Doing Line and Word Breaking in XSLT

The i18n library provides XSLT access to the ICU4J line and working functions.

The i18n XSLT utility library provides functions for doing locale-aware word and line breaking of strings. This can be useful for things like estimating rendered lengths of strings, generating word indexes, and finding appropriate points to insert zero-width spaces in literal examples where line wrapping would not otherwise occur.

The file test/xsl/test-collator.xsl in the i18n plugin demonstrates how to use the collator and the line and word breaking utility functions.
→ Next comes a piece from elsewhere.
Formula  Symmetry  Theory  Remark  Result
monoclinic BaSb2Se4  Cc  ML-r²SCAN+rVV10  -  mh 1.31 m0
AlSb(110)/SrZn2P2(10-11) junction, fit 2  -  ML-r²SCAN+rVV10 with HSE06 band edges  -  VBO (film − the substrate) -0.08 eV
Ge0.46Te0.31Se0.18Zn0.05 glass  -  ML-r²SCAN+rVV10  a learned potential made the glass  formation energy -0.03 eV per atom
rhombohedral LaHClBr  R3m  ML-HSE06 hybrid DFT  -  predicted band gap Eg 5.21 eV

For example, to break a line into words you can do something like this:
<xsl:variable name="words" as="xs:string*"
  select="dci18n:splitWords(normalize-space(.), $langCode)
/>
<xsl:for-each select="$words">
  <p><span class="word"><xsl:value-of select="."/></span></p>
</xsl:for-each>

The dci18n:splitWords() function only returns words, omitting any whitespace, punctuation, or other non-word characters. The function will return at least one word unless the input string is empty or consists only of non-word characters.

The dci18n:splitLines() function works the same way, splitting the text into a sequence of strings, each string representing the string from the previous line break point to the next one (or from the start of the string to the first break point). The result reflects all the characters in the input string.